* The problem
The line containing "Calculations on a neutral Cd-on-As" marks the end: restate word for word every line from the first line of the entries below through that one.

* Information supplied
┌──

With DFT-PBEsol, we obtain for ordered Ta0.5Nb1.5Mo [P-3m1, #164] a volume of 16.6 Å³ per atom.
With DFT-PBE, we obtain for the Hf2ZrCN2(010) surface [Imm2, #44] (9.2 Å film) a surface energy of 1.49 J/m².
Calculations on a neutral Ge vacancy (next to 3 Hf, 2 Si and 4 Ti) in HfTiSiGe [P1] (32-atom cell) with DFT-PBEsol yield a mean outward shift of the defect site's first shell of neighbours of -0.047 Å and a largest shift of a host atom of 0.226 Å.
Calculations on a neutral Cd-on-As antisite (4-fold site) in BaSrCd4As4 [P-3m1] (30-atom cell) with PBEsol+D3(BJ) (remark: doubtful: a missing or small moment may come from starting with too little spin, or none) yield a net spin moment of the cell of 0.000 μB and a largest spin moment on one atom of 0.000 μB.
Calculations on a neutral Ta vacancy defect (Vac_{Ta}) in TaNb2N3 [P-6m2, #187] (24-atom cell, from the pure elements) with DFT-PBE yield a formation energy of 3.61 eV.
With DFT-PBEsol, we obtain for a neutral Al vacancy defect (Vac_{Al}) in Ga3AlP3As [P3m1, #156] (32-atom cell, from the pure elements) (remark: doubtful) a formation energy of 4.46 eV.
Calculations on the orthorhombic BaGeO3(001) surface (6.4 Å film) with DFT-r2SCAN yield an ionization energy of 5.45 eV.
Calculations on CdCr2Se4 [I4_1/amd, #141] with DFT-PBEsol yield a largest spin moment on one atom of 2.951 μB.
Measurements on bulk SiC (4H polytype, P63mc) find a band gap of 3.26 eV. With DFT (LDA), we obtain for the (10-10) surface of 4H-SiC [P63mc] (8.0 Å film, hydrogen-capped) a calculated band gap of 2.70 eV.
With DFT-PBEsol, we obtain for AlBN2 [P3m1, #156] a lattice constant a of 2.851 Å, a lattice constant c of 4.665 Å, a density of 3.327 g/cm³, a mean distance to the nearest neighbour of 1.641 Å and a shortest distance between two atoms of 1.518 Å.
Calculations on a neutral Ti-on-Hf antisite (site 1 of 4) in Hf4TiC2N3 [Cm] (30-atom cell) with DFT-r2SCAN yield a density of states within about 0.4 eV of the Fermi level of 0.212 states/eV per atom.
Measurements on CdSnO3 (Pnma) find an optical gap of 3.0 eV (at an unstated temperature). With DFT-PBE, we obtain for perovskite CdSnO3 a calculated smallest direct gap of 0.762 eV.
With SCAN, we obtain for a two-dimensional (2D) nanosheet of SnPb3TeSSe2 (remark: doubtful: it includes the strain energy of another functional's geometry) an energy of mixing from SnPb3S2Se2 and SnPb3Te2Se2 as such sheets of -3.445 meV/atom.
Calculations on neutral O at an interstitial site (O_{i}) in C [Fmmm, #69] (48-atom cell, from the pure elements) with r2SCAN+rVV10 yield a formation energy of 1.59 eV.
Calculations on CdZn5S3O3 [P3m1, #156] with SevenNet-0 (machine-learned potential) yield a formation energy of -0.98 eV per atom.
Calculations on a Pt dopant on an Ir site (Pt_{Ir}) in Cu3Au-type HfIr3 (1 in 24) with DFT-PBE yield a lattice constant a of 3.966 Å, a mean distance from the doped site to its 12 nearest neighbours of 2.815 Å and a change in volume per atom of 0.146 %.
Experiment gives Cu (Fm-3m) a volume of 11.81 Å³/atom (diffraction). With optB88-vdW, we obtain for hcp Cu [P63/mmc] a volume of 12.0 Å³ per atom.
Calculations on the (100) surface of InGaAl2N4 [I-4] (11.5 Å film) with rVV10 yield an ionization energy of 4.96 eV.
Calculations on the cubic GaSb(110) surface (4.3 Å film) with DFT-PBEsol yield a mean distance to the nearest neighbour of 2.607 Å, a distance between the film's outermost nuclei of 2.755 Å and a shortest distance between two atoms of 2.607 Å.
Calculations on a neutral Ta vacancy defect (Vac_{Ta}) in cubic SrTaO3 (40-atom cell, from the pure elements) with PET-OMat-S (machine-learned potential) yield a formation energy of -0.12 eV.
With LAK, we obtain for the PbHgS2(11-20) surface [R3m, #160] (4.1 Å film) an electron affinity of 3.09 eV.
Calculations on SrCu4As2 [R-3m, #166] with DFT-PBE yield a density of states within about 0.4 eV of the Fermi level of 0.229 states/eV per atom.
With DFT-PBEsol, we obtain for the CrB-type NiB(001) surface (10.4 Å film) a work function of 5.33 eV.
Calculations on the ordered Sc0.6Al0.4N(100) surface [C2/m, #12] (3.5 Å film) with DFT-PBE yield an electron affinity of 3.93 eV.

Calculated properties

AlAs3Te6 [Cm], gap: HSE06, wavelength: 2000, thickness: 500 by an independent-particle absorption spectrum (r2SCAN, shifted to HSE06's gap) → calculated height of the onset of absorption above the band gap 0.40 eV, refractive index at 2000 nm 4.87, birefringence at 2000 nm 1.238
MnPdO4 [P2/c], gap: HSE06, wavelength: 193, thickness: 500 by an independent-particle absorption spectrum (r2SCAN+U, shifted to HSE06's gap) → calculated height of the onset of absorption above the band gap 0.18 eV, refractive index at 193 nm 1.78, birefringence at 193 nm 0.064
InAl3Te6 [Pm], gap: HSE06, wavelength: 589, thickness: 500 by an independent-particle absorption spectrum (r2SCAN, shifted to HSE06's gap) → calculated height of the onset of absorption above the band gap 0.30 eV, refractive index at 589 nm 3.02, birefringence at 589 nm 0.252
orthorhombic Ga₄Cd₉Te₁₁ [Pmm2, no. 25] by an independent-particle absorption spectrum (r2SCAN+rVV10, shifted to HSE06's gap) → calculated height of the onset of absorption above the band gap 0.21 eV, birefringence at 589 nm 0.150, refractive index at 589 nm 3.35
triclinic Al₆(C₃H₈N₆)F₂₀·2H₂O [P1, no. 1], gap: HSE06, wavelength: 200, thickness: 500 by an independent-particle absorption spectrum (r2SCAN+rVV10, shifted to HSE06's gap) → calculated height of the onset of absorption above the band gap 0.06 eV, birefringence at 200 nm 1.478
monoclinic YSiHBrF₃ [P2/m, no. 10] by an independent-particle absorption spectrum (r2SCAN, shifted to HSE06's gap) → calculated height of the onset of absorption above the band gap 0.00 eV, birefringence at 589 nm 0.292, refractive index at 589 nm 1.76
orthorhombic CuFeO₅P [Pnma, no. 62], gap: own, wavelength: 589, thickness: 30 by r2SCAN+U → calculated height of the onset of absorption above the band gap 0.37 eV, calculated Kane energy of the transition across the least direct gap 0.00 eV, refractive index at 589 nm 2.49, birefringence at 589 nm 0.250
monoclinic LiBO₂ [C2/m, no. 12], gap: HSE06, wavelength: 589, thickness: 500 by an independent-particle absorption spectrum (r2SCAN, shifted to HSE06's gap) → calculated height of the onset of absorption above the band gap 0.65 eV, refractive index at 589 nm 1.62, birefringence at 589 nm 0.251
trigonal GaAsHBr [P3m1, no. 156] by an independent-particle absorption spectrum (r2SCAN, shifted to HSE06's gap) → calculated height of the onset of absorption above the band gap 0.01 eV, birefringence at 589 nm 0.670, refractive index at 589 nm 2.73
monoclinic Al₇GaTe₁₂ [Pm, no. 6] by an independent-particle absorption spectrum (r2SCAN+rVV10, shifted to HSE06's gap) → calculated height of the onset of absorption above the band gap 0.32 eV, birefringence at 589 nm 0.124, refractive index at 589 nm 3.01
trigonal GaGeSe [P3̄m1, no. 164] by an independent-particle absorption spectrum (r2SCAN+D4, shifted to HSE06's gap) → calculated height of the onset of absorption above the band gap 0.29 eV, birefringence at 589 nm 0.014, refractive index at 589 nm 3.39
monoclinic AuSr₂O₃ [C2/m, no. 12] by an independent-particle absorption spectrum (r2SCAN, shifted to HSE06's gap) → calculated height of the onset of absorption above the band gap 0.09 eV, birefringence at 589 nm 1.720, refractive index at 589 nm 2.95
trigonal Zn₃Si₄H₄Br₆ [P3̄m1, no. 164] by an independent-particle absorption spectrum (r2SCAN+rVV10, shifted to HSE06's gap) → calculated height of the onset of absorption above the band gap 1.13 eV, birefringence at 589 nm 0.339, refractive index at 589 nm 2.27
monoclinic Mg₃Te₂Se₂ [P2₁/c, no. 14], gap: HSE06, wavelength: 589, thickness: 500 by an independent-particle absorption spectrum (r2SCAN, shifted to HSE06's gap) → calculated height of the onset of absorption above the band gap 0.33 eV, refractive index at 589 nm 2.58, birefringence at 589 nm 0.212
orthorhombic Ti₂CaO₅ [Pbam, no. 55], gap: own, wavelength: 589, thickness: 500 by r2SCAN → calculated height of the onset of absorption above the band gap 0.10 eV, calculated Kane energy of the transition across the least direct gap 0.00 eV, refractive index at 589 nm 2.22, birefringence at 589 nm 0.199
Hg2MoO4 [C2/c] by an independent-particle absorption spectrum (r2SCAN, shifted to HSE06's gap) → calculated height of the onset of absorption above the band gap 0.46 eV, birefringence at 589 nm 0.640, refractive index at 589 nm 2.40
Calculated properties

Crystal  Space group  System  Method  Result
hexagonal NaBaV3O9  P-6c2  gap: G0W0  the Bethe-Salpeter equation (on r2SCAN's bands)  S_1 exciton binding energy (BSE) 2.310 eV; energy separation from S_1 to the first bright excitonic state 858 meV; energy spacing from the lowest singlet exciton (S_1) to the first nondark one 0.000 meV; total oscillator strength density of the lowest-lying bright exciton 0.23 per nm³; first bright exciton's oscillator strength in its most strongly absorbed polarisation 0.3 per nm³; singlet–triplet exchange splitting of the lowest exciton 398.1 meV
hexagonal YSn4O(PO4)3  P63  gap: G0W0  the Bethe-Salpeter equation (on r2SCAN's bands)  S_1 exciton binding energy (BSE) 0.602 eV; energy separation from S_1 to the first bright excitonic state 0.000 meV; energy spacing from the lowest singlet exciton (S_1) to the first nondark one 0.000 meV; total oscillator strength density of the lowest-lying bright exciton 0.84 per nm³; first bright exciton's oscillator strength in its most strongly absorbed polarisation 1.3 per nm³; singlet–triplet exchange splitting of the lowest exciton 533.5 meV
trigonal Cu3GaBr2Cl4  P31m  -  the Bethe-Salpeter equation (on r2SCAN's bands)  S_1 exciton binding energy (BSE) 0.432 eV; energy separation from S_1 to the first bright excitonic state 0.000 meV; total oscillator strength density of the lowest-lying bright exciton 0.18 per nm³; singlet–triplet exchange splitting of the lowest exciton 45.0 meV
AlAsF6  R-3  gap: G0W0  the Bethe-Salpeter equation (on r2SCAN's bands)  S_1 exciton binding energy (BSE) 1.600 eV; energy separation from S_1 to the first bright excitonic state 0.000 meV; total oscillator strength density of the lowest-lying bright exciton 6.84 per nm³; first bright exciton's oscillator strength in its most strongly absorbed polarisation 10.3 per nm³; singlet–triplet exchange splitting of the lowest exciton 1722.1 meV
orthorhombic cesium tetrafluoroantimonate(III)  Pmmn  -  the Bethe-Salpeter equation (on r2SCAN's bands)  S_1 exciton binding energy (BSE) 2.518 eV; energy separation from S_1 to the first bright excitonic state 0.000 meV; energy spacing from the lowest singlet exciton (S_1) to the first nondark one 0.000 meV; total oscillator strength density of the lowest-lying bright exciton 1.24 per nm³; first bright exciton's oscillator strength in its most strongly absorbed polarisation 3.7 per nm³; singlet–triplet exchange splitting of the lowest exciton 1701.4 meV
trigonal Sr2MgH6  P-3m1  -  the Bethe-Salpeter equation (on r2SCAN's bands)  S_1 exciton binding energy (BSE) 0.310 eV; energy separation from S_1 to the first bright excitonic state 163 meV; energy spacing from the lowest singlet exciton (S_1) to the first nondark one 163 meV; total oscillator strength density of the lowest-lying bright exciton 3.09 per nm³; first bright exciton's oscillator strength in its most strongly absorbed polarisation 9.3 per nm³
monoclinic niobium oxide dichloride  C2  -  the Bethe-Salpeter equation (on r2SCAN's bands)  S_1 exciton binding energy (BSE) 0.851 eV; singlet–triplet exchange splitting of the lowest exciton 301.1 meV
triclinic Na2InRhF8  P-1  -  the Bethe-Salpeter equation (on r2SCAN's bands)  S_1 exciton binding energy (BSE) 4.105 eV; singlet–triplet exchange splitting of the lowest exciton 640.2 meV
rhombohedral yttrium amide  R3c  -  the Bethe-Salpeter equation (on r2SCAN's bands)  S_1 exciton binding energy (BSE) 0.690 eV; energy separation from S_1 to the first bright excitonic state 0.000 meV; energy spacing from the lowest singlet exciton (S_1) to the first nondark one 0.000 meV; total oscillator strength density of the lowest-lying bright exciton 2.45 per nm³; first bright exciton's oscillator strength in its most strongly absorbed polarisation 7.3 per nm³; singlet–triplet exchange splitting of the lowest exciton 95.3 meV
tetragonal niobium oxytribromide  P-421m  -  the Bethe-Salpeter equation (on r2SCAN's bands)  S_1 exciton binding energy (BSE) 0.942 eV; energy separation from S_1 to the first bright excitonic state 291 meV; total oscillator strength density of the lowest-lying bright exciton 0.68 per nm³; first bright exciton's oscillator strength in its most strongly absorbed polarisation 1.0 per nm³; singlet–triplet exchange splitting of the lowest exciton 375.4 meV
cubic Cs2PtH6  Fm-3m  -  the Bethe-Salpeter equation (on r2SCAN's bands)  S_1 exciton binding energy (BSE) 1.289 eV; energy separation from S_1 to the first bright excitonic state 407 meV; total oscillator strength density of the lowest-lying bright exciton 4.73 per nm³; first bright exciton's oscillator strength in its most strongly absorbed polarisation 4.7 per nm³; singlet–triplet exchange splitting of the lowest exciton 688.5 meV
cubic SnPoF6  Fm-3m  -  the Bethe-Salpeter equation (on r2SCAN's bands)  S_1 exciton binding energy (BSE) 0.367 eV; energy separation from S_1 to the first bright excitonic state 0.000 meV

└──

* Exercise solution
With DFT-PBEsol, we obtain for ordered Ta0.5Nb1.5Mo [P-3m1, #164] a volume of 16.6 Å³ per atom.
With DFT-PBE, we obtain for the Hf2ZrCN2(010) surface [Imm2, #44] (9.2 Å film) a surface energy of 1.49 J/m².
Calculations on a neutral Ge vacancy (next to 3 Hf, 2 Si and 4 Ti) in HfTiSiGe [P1] (32-atom cell) with DFT-PBEsol yield a mean outward shift of the defect site's first shell of neighbours of -0.047 Å and a largest shift of a host atom of 0.226 Å.
Calculations on a neutral Cd-on-As antisite (4-fold site) in BaSrCd4As4 [P-3m1] (30-atom cell) with PBEsol+D3(BJ) (remark: doubtful: a missing or small moment may come from starting with too little spin, or none) yield a net spin moment of the cell of 0.000 μB and a largest spin moment on one atom of 0.000 μB.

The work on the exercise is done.